The fact that only five other nations have this capability quite
clearly underlines the immense talent, and admirable diligence,
of Indian scientists. Technologically, a test of this nature is
certainly an achievement, especially when one notes that a
similar test had failed two years ago and the Russians had not
kept their promise of transferring cryogenic engine technology
as agreed to earlier. With the US administration arm-twisting
the Russians to lay off on the cryogenic deal with India, it
took a dedicated band of scientists at the Indian Space Research
Organisation (ISRO) just about two years to prove a small but
significant point on Saturday.
The significance of the cryogenic engine is in the phenomenally
powerful thrust it provides to a satellite launch vehicle,
enabling it in the process, to place high-altitude satellites in
a geo-synchronous orbit. This is an essential factor in
satellites that are used mainly for broadcasting and
communications. With a cryogenic engine, India can launch
2.5-ton satellites to an orbit of up to 22,000 miles from earth.

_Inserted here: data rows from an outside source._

Simulation summary

Rh2Pt (100) (space group I4/mmm), film 8.1 angstroms in thickness | r²SCAN+SOC | density of electronic states g(E) within roughly 0.2 eV on either side of the Fermi level 1.650 states/eV per atom
Y3Rh2Sn (110) (space group P4/mmm), film 9.5 angstroms in thickness | mBEEF | density of electronic states g(E) within roughly 0.2 eV on either side of the Fermi level 0.719 states/eV per atom
MnAu2Zn, (110) film, thickness ≈ 9 Å, Pt substituted for the outermost Au | AM05 | density of electronic states g(E) within roughly 0.2 eV on either side of the Fermi level 0.474 states/eV per atom | spin polarisation in the vicinity of the Fermi level -21.24 % | largest single-site spin moment (m_max) 4.162 μB
Fe2Pt2Pd5 (010) (space group C2/m), film 5.7 angstroms in thickness | r2SCAN meta-GGA | density of electronic states g(E) within roughly 0.2 eV on either side of the Fermi level 0.820 states/eV per atom | spin polarisation in the vicinity of the Fermi level -39.82 % | largest single-site spin moment (m_max) 3.599 μB
NbMo2Al8, (100) film, about 14 Å thick (on the ordered crystal's own axes), with Co for the outermost Al | r2SCAN meta-GGA (remark: doubtful: the cell isn't fully relaxed) | density of electronic states g(E) within roughly 0.2 eV on either side of the Fermi level 0.369 states/eV per atom | spin polarisation in the vicinity of the Fermi level -1.36 % | largest single-site spin moment (m_max) 1.842 μB
Co2Pd2Ni3 (100) (space group Imm2), film 5.1 angstroms in thickness | DFT (PBEsol) | density of electronic states g(E) within roughly 0.2 eV on either side of the Fermi level 1.462 states/eV per atom | spin polarisation in the vicinity of the Fermi level -79.82 % | largest single-site spin moment (m_max) 2.075 μB
BaSn3, (0001) film, thickness ≈ 8 Å, Pb substituted for the outermost Sn | DFT-LDA (remark: doubtful) | density of electronic states g(E) within roughly 0.2 eV on either side of the Fermi level 0.717 states/eV per atom
Sc3Mo4 (space group I4/mmm), (101) surface, 9.4 Å film | optB88-vdW | density of electronic states g(E) within roughly 0.2 eV on either side of the Fermi level 1.333 states/eV per atom
BaIrRhB2 (100) (space group I-4m2), film 5.8 angstroms in thickness | r²SCAN+SOC | density of electronic states g(E) within roughly 0.2 eV on either side of the Fermi level 0.409 states/eV per atom
MgRuAs (space group P-62m) | rMS-RPBEl | density of electronic states g(E) within roughly 0.2 eV on either side of the Fermi level 0.370 states/eV per atom
PrRuGe (space group P4/nmm) | BEEF-vdW | density of electronic states g(E) within roughly 0.2 eV on either side of the Fermi level 1.857 states/eV per atom | spin polarisation in the vicinity of the Fermi level 63.96 % | largest single-site spin moment (m_max) 2.165 μB [measured: ordered moment = 2.39 μB (for Pr, neutron diffraction)]
CaAu2AgAl2 (space group P-3m1), (11-20) surface, 8.9 Å film | HSE06 hybrid DFT | density of electronic states g(E) within roughly 0.2 eV on either side of the Fermi level 0.345 states/eV per atom
Ta3W2Ru (101) (space group P4/mmm), film 12.1 angstroms in thickness | HISS+SOC | density of electronic states g(E) within roughly 0.2 eV on either side of the Fermi level 0.424 states/eV per atom
CaRuCoSi2 (space group I-4m2) | BLYP | density of electronic states g(E) within roughly 0.2 eV on either side of the Fermi level 0.541 states/eV per atom
Hf2CN (space group P4/nmm), (110) surface, 9.1 Å film | DFT (PBEsol) | density of electronic states g(E) within roughly 0.2 eV on either side of the Fermi level 0.144 states/eV per atom
CsCo2S2 (100) (space group I4/mmm), film 5.6 angstroms in thickness | DFT (PBEsol) | density of electronic states g(E) within roughly 0.2 eV on either side of the Fermi level 0.671 states/eV per atom | largest single-site spin moment (m_max) 0.002 μB
TaRuRhGe (space group I-4m2), (100) surface, 6.0 Å film | BEEF-vdW | density of electronic states g(E) within roughly 0.2 eV on either side of the Fermi level 0.816 states/eV per atom
NbF4 (space group I4/mmm), sheet, 2-layer-thick film | optPBE-vdW (remark: doubtful: the average over energy may be far from the value at the Fermi level itself, and can even change the other way) | density of electronic states g(E) within roughly 0.2 eV on either side of the Fermi level 0.522 states/eV per atom
HfNb2Ga2 (space group P4/mbm), (100) surface, 7.0 Å film | vdW-DF-C09 | density of electronic states g(E) within roughly 0.2 eV on either side of the Fermi level 1.205 states/eV per atom
Ni4ZnO5 (100) (space group C2/m), film 12.8 angstroms in thickness | DFT (PBEsol) (remark: not the ground state; doubtful: the cells may be in different spin or electronic states, so their differences needn't come from the stated change) | density of electronic states g(E) within roughly 0.2 eV on either side of the Fermi level 0.309 states/eV per atom
VNi2Ge, (010) film, approximately 8 Å thick, indexed in the ordered unit cell, with Pt on the outermost Ni sites | HSE06 hybrid DFT | density of electronic states g(E) within roughly 0.2 eV on either side of the Fermi level 0.397 states/eV per atom
Nb4B2SnGe (11-20) (space group P-6m2), film 4.9 angstroms in thickness | HSE06 hybrid DFT (remark: doubtful) | density of electronic states g(E) within roughly 0.2 eV on either side of the Fermi level 0.315 states/eV per atom
SrBiAs (001) (space group Cmcm), film 4.3 angstroms in thickness | HSE06 hybrid DFT (remark: doubtful) | density of electronic states g(E) within roughly 0.2 eV on either side of the Fermi level 0.751 states/eV per atom
BaRh2Zn (space group R-3m) | HISS+SOC | density of electronic states g(E) within roughly 0.2 eV on either side of the Fermi level 0.306 states/eV per atom | average band velocity magnitude at E_F 6.122 10⁵ m/s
- cubic V6AlGe [Pm-3], neutral vanadium antisite on the Ge site, periodic cell with 32 atoms: GGA-PBEsol DOS within ~0.4 eV of EF 1.304 states/eV per atom, total spin moment ms of the cell 0.000 μ_B, largest atomic spin magnetic moment 0.000 μ_B
- H2CdO2 [Cm], Ag substituting for Cd, 1 in 6: GW (G0W0 from HSE06) (remark: doubtful) theoretical largest gap near EF 3.374 eV; vs observed: H2CdO2 (P-3m1): band gap = 4.45 eV (nanostructure, 40 nm, optical absorption)
- orthorhombic Sc2ZrNiAu2Al3 [Amm2]: GGA-PBEsol Debye temperature from elastic constants 362.5 K
- Y6NiIn2 [P-62m]: r²SCAN unit-cell parameter a 8.735 Å, c-axis lattice parameter 3.770 Å
- β-Nb2C, Ce substitutional on Nb (Ce(Nb)), 1/18 substitution: r2SCAN+SOC DOS within ~0.4 eV of EF 0.576 states/eV per atom
- orthorhombic BaHg2 [Imma], (110) slab, 10.8 Å slab: WC surface energy per unit area 1.1 J m⁻²
- tetragonal MoCoRhCu [I-4m2]: HSE03 S-wave velocity of the polycrystalline material 3.100 km/s, Debye temperature from elastic constants 444.7 K
- monoclinic La3SnO3 [C2/m], Bi substitutional on Sn (Bi(Sn)), 1/4 substitution: HSE03 (remark: doubtful: the average over energy may be far from the value at the Fermi level itself, and can even change the other way) DOS within ~0.4 eV of EF 0.174 states/eV per atom
- tetragonal LaRhSn3 [I4mm], (100) slab, 4.7 Å slab: GGA-PBEsol theoretical Eg 0.0 eV
- Ni6Zn2N [P4/mmm]: vdW-DF3-opt1 DOS within ~0.4 eV of EF 0.764 states/eV per atom
- hexagonal Sc2CoAl3 [P63/mmc], (10-10) slab, 13.6 Å slab: HSE electron work function 3.6 eV
- rhombohedral BaRuIn3 [R-3m], Ag substitutional on Ru (Ag(Ru)), 1/7 substitution: GGA-PBEsol DOS within ~0.4 eV of EF 0.509 states/eV per atom
- trigonal Cd3ZnS3Te [P3m1], neutral Zn antisite on the Te site (Zn(Te)), periodic cell with 32 atoms: mBEEF theoretical energy of the lowest unoccupied state relative to the highest occupied state 0.140 eV
- rhombohedral Ir3InB [R-3m], Mg substitutional on In (Mg(In)), 1/7 substitution: r²SCAN ΔE_sub -1.0 eV
- tetragonal ScRhAu2 [I-4m2]: PET-OMat-S (machine-learned potential) incompressibility 144 GPa
- rhombohedral CsCaI3 [R-3c], (10-10) slab, 7.5 Å slab: r²SCAN surface energy per unit area 0.2 J m⁻²
- ZrV2O7 [Pa-3], Bi substituting for Zr, 1 in 4: TASK total spin moment ms of the cell 1 μ_B, largest atomic spin magnetic moment 0.215 μ_B
- trigonal MgLa3Al2 [P-3m1], Zr substitutional on La (Zr(La)) (next to 4 Al and 4 Mg), 1/18 substitution: GGA-PBEsol DOS within ~0.4 eV of EF 0.728 states/eV per atom
- tetragonal Fe4NiAl5 [P4/mmm], (110) slab, 4.0 Å slab: r²SCAN DOS within ~0.2 eV of EF 0.533 states/eV per atom, spin polarization around the Fermi energy -34.72 %, largest atomic spin magnetic moment 2.747 μ_B
- tetragonal TiPd2Sn [I4/mmm], (100) slab, 8.5 Å slab: TM DOS within ~0.2 eV of EF 1.026 states/eV per atom
- stannite Ag2ZnSnS4, Se substitutional on Ag (Se(Ag)), 1/10 substitution: r²SCAN ΔE_sub 2.3 eV
- monoclinic Ga4TeS3 [Cm], ultrathin sheet, 2-layer slab: HSE06+D3 theoretical Eg 2.0 eV
- MoCoP [Pnma], (100) surface, 8.6 Å film: DFT-LDA DOS within ~0.2 eV of EF 0.896 states/eV per atom
- Sc3Pd2Al3Ga [P-6]: SevenNet-0 (machine-learned potential) heat of formation -0.8 eV/atom
- FePt3Cu4 [P-1]: PBEsol+DMFT largest local d moment surviving at long times in the paramagnet 2.652 μ_B, largest instantaneous d-shell magnetic moment 2.820 μ_B
- trigonal PdPtGe [P3m1]: GGA-PBEsol c33 156.9 GPa, c44 67.63 GPa, polycrystalline Poisson's ratio ν (Hill average) 0.360, polycrystalline longitudinal elastic wave velocity vl 4.201 km/s, S-wave velocity of the polycrystalline material 1.966 km/s, Debye temperature from elastic constants 263.0 K
- monoclinic IrNiAg5 [Cm]: MACE-MPA-0 (machine-learned potential) heat of formation 0.3 eV/atom
- cubic InCo3N [Pm-3m]: HSE largest atomic spin magnetic moment 1.094 μ_B
- monoclinic K2C4N4IBr [C2/m]: GGA-PBEsol electron band mass 1.52 m₀
- Pd4Au3 [Immm]: MACE-MPA-0 (machine-learned potential) heat of formation -0.1 eV/atom
- tetragonal Ca2Pd3AuSi4 [P-4m2], In substitutional on Au (In(Au)), 1/4 substitution: OFR2 DOS within ~0.4 eV of EF 0.444 states/eV per atom
- monoclinic Au2Pd3Sn2 [C2/m]: SOGGA DOS within ~0.2 eV of EF 0.324 states/eV per atom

Once India is able to produce these engines, it can become a key
player in the highly lucrative commercial launch market
currently cornered by the US, Russia, France, Japan and China.

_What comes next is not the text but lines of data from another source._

First-principles data

We ran PBEsol on PtCo₃Pd (Imm2) (in the FeCo₃Pd lattice) and found that its magnetization M is 1.16 μ_B/atom.
We ran HSE06 on Ge₃Si₃C₂ (Pmm2) (under uniaxial strain of -2.4% in the [001] direction) and found that its theoretical electronic band gap is 0.49 eV.
We ran PET-OMat-S+D3(BJ) (machine-learned potential) on In₂AlP₃ (Imm2) and found that its volume per atom is 23.6 Å³/atom.
We ran AM05 on Mo6IrRh (Pm-3) and found that its enthalpy of formation is -0.06 eV/atom.
When Cd₂Sn₂STe₃ (P4mm) is calculated with r2SCAN, the DOS near E_F (about ±0.2 eV) is 0.244 states/eV per atom.
We ran B1WC on C₆H₈Al₂O₄ (P-1) (under uniaxial strain of -1% in the [001] direction) and found that its theoretical lowest direct bandgap is 4.517 eV.
We ran PBEsol on CdMg₇S₅Se₃ (P3m1) and found that its volume per atom is 24.1 Å³/atom.
When Hf₃ZrIn₂C₂ (P-3m1) (ordered P-3m1 structure with 0% unlike-atom pairs) is calculated with PBEsol, the enthalpy of formation is -0.78 eV/atom.
We ran PBEsol on PbCdSn2Te4 (P2/m) and found that its lowest zone-centre optic mode frequency (negative when imaginary) is 23.65 cm-1.
We ran SevenNet-0 (machine-learned potential) on Y₂ScFe₉ (R-3m) and found that its volume per atom is 14.8 Å³/atom.
When CaLaScCu₆ (P6/mmm) is calculated with PET-OMat-S (machine-learned potential), the enthalpy of formation is -0.13 eV/atom.
When FeSi-type RuSi (P2₁3) (under uniaxial strain of +1.6% in the [110] direction) is calculated with HSE06, the theoretical electronic band gap is 0.69 eV. Experiment gives unstrained RuSi (P213) a band gap of 0.26 eV (electrical transport).
We ran AM05 on Ca₃FeNb₂O₉ (P-3m1) and found that its magnetization M is 0.27 μ_B/atom.
We ran HSE06+D3 on C16H8F4I2N2O2 (P-1) and found that its cell length a is 4.407 Å, its lattice parameter b is 7.841 Å, its cell length c is 13.61 Å, its ρ is 2.227 g/cc, its average nearest-neighbour interatomic distance is 1.262 Å and its minimum distance from F to its nearest neighbors is 1.338 Å. In the lab, it shows a = 4.228, b = 8.009, c = 13.569 Å (single crystal, 90 K, single-crystal X-ray diffraction, on the paper's own axes).
We ran SevenNet-l3i5 (machine-learned potential) on BaSb₄O₆ (P4/mmm) and found that its lowest zone-centre optic mode frequency (negative when imaginary) is -375.8 cm-1.
When CdHgZn₂Te₄ (Cm) (biaxially strained by +1% in the (001) plane, cell otherwise fixed) is calculated with HSE06@PBE, the theoretical lowest direct bandgap is 0.994 eV.
When FeIr₄Si₂ (R-3m) is calculated with PBEsol+DMFT, the maximum PM-phase persistent d-shell moment is 2.656 Bohr magnetons and the maximum equal-time d-shell moment is 2.841 Bohr magnetons.
We ran HSE06 on MgIn₂CdCl₆ (R3) and found that its conduction-band effective mass is 0.45 m_0.
We ran HSE06 on Sn₂ZrO₄ (P4₂/mbc) (in the Sn₂TiO₄ lattice) and found that its average nearest-neighbour interatomic distance is 2.069 Å and its Zr-site bond length averaged over the 6 nearest neighbours is 2.061 Å.
We ran r2SCAN on CdHg₂Zn₂Te₅ (R3m) and found that its enthalpy of formation is -0.39 eV/atom.
When MoCrSb₄ (Cm) is calculated with HISS, the DOS near E_F (about ±0.4 eV) is 0.274 states/eV per atom and the largest local magnetic moment (spin contribution) is 3.677 Bohr magnetons.
We ran SCAN+rVV10 on Sc₅AgS₈ (F-43m) (remark: doubtful: it includes the strain energy of another functional's geometry) and found that its enthalpy of formation is -2.00 eV/atom.
We ran PET-OMat-S (machine-learned potential) on MgTe (P4₂/mnm) (under uniaxial strain of +0.5% in the [100] direction) and found that its volume per atom is 36.1 Å³/atom. Experiment gives unstrained MgTe (P63mc) a volume of 33.00 Å³/atom (diffraction).
When La₂YAu₃O₆ (C2/m) is calculated with PBEsol, the volume per atom is 18.0 Å³/atom.
When a 2D sheet of GaB₃N₂P₂ (uniaxial strain of +2% in the sheet plane, transverse to the shortest primitive vector, no Poisson relaxation) is calculated with LAK (remark: doubtful), the valence band maximum below the vacuum level is 5.37 eV.
When BaZrHf2O7 (C2) is calculated with DSH, the theoretical electronic band gap is 6.15 eV.
We ran MACE-MPA-0 (machine-learned potential) on Ni₂Se₃ (R-3) and found that its enthalpy of formation is -0.28 eV/atom.
When K₄RuO₄ (C2/m) is calculated with MACE-MPA-0 (machine-learned potential), the lowest zone-centre optic mode frequency (negative when imaginary) is 96.04 cm-1.
We ran PET-OMAD-S (machine-learned potential) on Ga₄Al₃N₇ (R3m) and found that its lowest zone-centre optic mode frequency (negative when imaginary) is 83.51 cm-1.
We ran GFN1-xTB (tight binding) on Pb₄SSeTe₂ (Fmmm) and found that its polycrystalline shear modulus in the Voigt-Reuss-Hill approximation is 47.78 GPa, its polycrystalline Young's modulus (Hill) is 123.5 GPa, its highest Gamma-point phonon wavenumber of the calculated cell is 247.9 cm-1, its energy relative to the ordered Pmmm structure is -75.42 meV atom⁻¹, its isotropic Poisson ratio (VRH) is 0.292 and its speed of sound (longitudinal, polycrystalline) is 4.226 km s⁻¹.
We ran rVV10 on C₁₈H₁₀F₂N₂O₄ (P-1) and found that its volume per atom is 10.0 Å³/atom. As measured, it has a volume of 10.92 Å³/atom (293 K, diffraction).
We ran DD-RSH-CAM+SOC on Li₃GaN₂ (Ia-3) (biaxially strained by -3% in the (110) plane, cell otherwise fixed) and found that its theoretical lowest direct bandgap is 4.558 eV. Experiment gives unstrained Li3GaN2 (cubic, Ia-3) a band gap of 4.15 eV.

Another significant fall-out would be on India's ambitious plans
to build an Inter Continental Ballistic Missile (ICBM) in the
next few years.
The test, conducted at the ISRO's Liquid Propulsion Systems
Centre at Mahendragiri Hills in Tamil Nadu, constitutes only the
first step. A series of similar tests, for fine-tuning various
parameters, is essential before the cryogenic engine can become
operational. Scientists expect that these tests would be over in
two years. The resultant engine could provide a thrust of 7.5
tonnes to carry the third Geo-Synchronous Launch Vehicle (GSLV)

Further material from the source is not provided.